Numerous criminal organizations already operate within the department, including the Rastrojos, the National Liberation Army (ELN) and the Revolutionary Armed Forces of Colombia (FARC). Tumaco has served as a particularly strategic site for these organizations, which use the port and the surrounding area as an exit point for drug shipments.
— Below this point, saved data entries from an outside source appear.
O 2.913 4.747 23.744
Si 9.217 3.974 23.919
Si 1.798 3.596 23.978
O 0.29 4.163 24.211
O 3.82 7.096 24.472
Si 6.76 8.194 24.46
O 5.394 9.14 24.486
Si 0.848 7.269 24.7
O 1.617 8.694 24.703
Si 0.994 10.166 24.879
Si 3.209 5.71 25
O 8.421 3.361 25.169
O 7.91 9.028 25.17
O 2.297 2.935 25.351
O 1.718 6.167 25.492
O 9.954 7.425 25.496
Si 4.717 8.002 25.456
O 6.143 7.156 25.583
O 2.036 0.487 25.76
O 10.145 10.067 25.76
Si 9.223 8.772 26.044
O 4.177 5.064 26.117

A periodic stack of oxide and electrode (Al17Nb52O68Si34), relaxed in r2SCAN:
171
Lattice="10.5 0 0 0 10.5 0 0 0 26.9073" pbc="T T T"
Si 1.373 0.448 0.044
O 6.279 4.477 0.081
Si 1.383 6.07 0.47
O 2.07 1.835 0.619
Si 1.099 3.146 0.791
O 8.233 9.572 0.864
O 5.45 8.069 1.059
O 1.569 4.627 1.216
O 1.572 9.79 1.161
Si 6.159 5.106 1.546
O 1.069 7.222 1.576
O 7.414 6.197 1.749
O 10.485 2.738 1.924
O 4.713 5.766 1.88
Si 1.748 8.554 2.207
Si 4.7 7.36 2.298
Si 8.13 9.882 2.431
O 3.273 8.091 2.516
O 6.735 0.237 2.595
O 9.538 0.116 2.836
O 6.741 4.198 2.814
O 9.413 4.867 2.986
Si 7.9 5.356 3.078
Si 10.178 3.508 3.307
O 7.954 8.639 3.471
O 1.041 9.107 3.584
O 5.56 7.462 3.651
Si 0.25 10.487 3.923
Si 6.036 0.522 4.015
O 1.374 1.217 4.028
O 4.867 1.646 4.072
O 1.071 3.826 4.072
O 9.324 2.632 4.397
O 7.743 6.214 4.426
Si 7 7.666 4.372
O 7.28 1.078 4.921
Si 1.65 2.582 4.912
O 5.428 9.778 4.856
O 9.971 0.191 5.368
O 3.117 3.051 5.352
Si 4.33 1.989 5.585
Si 9.6 1.734 5.723
O 6.832 8.049 5.944
O 0.597 2.372 6.258
O 3.631 0.788 6.354
Si 5.582 9.115 6.418
Si 6.948 1.391 6.473
O 5.683 2.423 6.46
O 8.458 1.944 6.909
O 6.592 10.448 7.126
Al 1.021 2.197 8.168
Nb 3.138 0.418 8.251
Nb 8.067 6.905 8.367
Nb 4.004 8.674 8.739
Al 1.315 9.002 8.949
Al 5.717 4.205 9.063
Nb 6.65 9.427 9.078
Al 9.286 9.207 9.191
Nb 8.683 2.257 9.422
Nb 10.422 6.653 9.44
Nb 5.722 6.843 9.502
Al 0.366 3.924 9.941
Nb 2.896 2.354 10.217
Nb 3.106 4.842 10.281
Nb 0.35 0.976 10.407
Nb 8.198 4.768 10.41
Al 4.914 0.504 10.456
Nb 2.845 7.219 10.873
Al 2.628 9.909 10.947
Nb 7.752 0.151 11.015
Nb 8.038 7.445 11.27
Nb 5.732 2.954 11.382
Nb 0.032 8.755 11.582
Nb 5.516 5.709 11.854
Nb 0.557 5.931 11.997
Nb 5.224 8.606 11.952
Nb 8.237 2.131 12.495
Nb 0.517 3.098 12.525
Nb 3.028 1.23 12.844
Al 5.78 0.836 13.085
Al 3.056 4.016 13.127
Nb 8.567 4.963 13.077
Nb 0.033 0.403 13.296
Nb 2.08 8.623 13.378
Nb 7.821 9.63 13.539
Nb 5.916 3.804 13.845
Nb 3.78 6.555 13.873
Nb 6.682 6.963 14.116
Nb 9.65 7.68 14.106
Nb 0.869 5.439 14.743
Nb 4.851 9.312 14.677
Nb 4.189 1.998 15.204
Nb 9.23 2.479 15.152
Nb 1.415 2.607 15.16
Nb 2.115 0.111 15.569
Nb 6.805 1.135 15.704
Nb 8.514 5.271 15.708
Nb 9.951 9.917 15.878
Nb 2.257 7.901 15.981
Nb 6.021 4.484 16.256
Nb 3.258 4.593 16.261
Nb 7.413 8.686 16.272
Al 4.944 7.197 16.567
Al 10.112 7.186 16.841
Al 0.168 4.037 17.127
Nb 4.447 10.032 17.118
Nb 10.056 1.259 17.732
Nb 2.361 1.904 17.847
Al 5.107 2.321 17.834
Al 7.941 3.167 17.947
Nb 7.498 6.133 18.021
Nb 1.994 6.13 18.088
Al 1.563 9.678 18.14
Nb 7.089 0.307 18.158
Al 4.708 5.485 18.478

Colombian authorities have previously arrested various operatives accused of acting as intermediaries between the Sinaloa Cartel and Colombian criminal organizations, including Jorge Milton Cifuentes in November 2012, member of an infamous Colombian drug trafficking family, and, in January 2013, a Cali man thought to coordinate activities with Sinaloa Cartel head Joaquin Guzman Loera, alias “El Chapo.” In early 2012, Colombia arrested 34 members of a little-known group, the Galeano Clan, also thought to have Sinaloa Cartel ties.
In early 2011, Colombia’s chief of police reported that the Sinaloa Cartel had begun working with the FARC, following reports that the cartel had operatives in Peru and Ecuador. Ecuador has also served as a connection point between Colombian and Mexican drug trafficking organizations.
The large number of alleged Sinaloa Cartel operatives arrested in southern Colombia highlights the region’s importance to drug traffickers, and makes a Sinaloa Cartel presence in Nariño well within the realms of possibility. The department’s border with Ecuador, long coastline, coca production, and history of criminal activity, coupled with the cartel’s expanding influence, serve to increase this likelihood.